→ Work task
Every entry should be repeated exactly as written.

→ Dataset extract
______
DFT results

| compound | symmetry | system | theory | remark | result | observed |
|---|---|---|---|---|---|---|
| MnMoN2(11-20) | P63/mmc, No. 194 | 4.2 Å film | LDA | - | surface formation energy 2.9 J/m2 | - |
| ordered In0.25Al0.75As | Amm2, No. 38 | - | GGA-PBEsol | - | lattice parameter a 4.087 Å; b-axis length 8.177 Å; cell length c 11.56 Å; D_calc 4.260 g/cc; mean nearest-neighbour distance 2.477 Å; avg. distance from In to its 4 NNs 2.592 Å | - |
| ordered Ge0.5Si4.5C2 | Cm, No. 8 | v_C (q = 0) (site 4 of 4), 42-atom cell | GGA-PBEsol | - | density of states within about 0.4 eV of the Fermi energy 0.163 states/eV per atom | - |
______
→ Answer for the task
DFT results

| compound | symmetry | system | theory | remark | result | observed |
|---|---|---|---|---|---|---|
| MnMoN2(11-20) | P63/mmc, No. 194 | 4.2 Å film | LDA | - | surface formation energy 2.9 J/m2 | - |
| ordered In0.25Al0.75As | Amm2, No. 38 | - | GGA-PBEsol | - | lattice parameter a 4.087 Å; b-axis length 8.177 Å; cell length c 11.56 Å; D_calc 4.260 g/cc; mean nearest-neighbour distance 2.477 Å; avg. distance from In to its 4 NNs 2.592 Å | - |
| ordered Ge0.5Si4.5C2 | Cm, No. 8 | v_C (q = 0) (site 4 of 4), 42-atom cell | GGA-PBEsol | - | density of states within about 0.4 eV of the Fermi energy 0.163 states/eV per atom | - |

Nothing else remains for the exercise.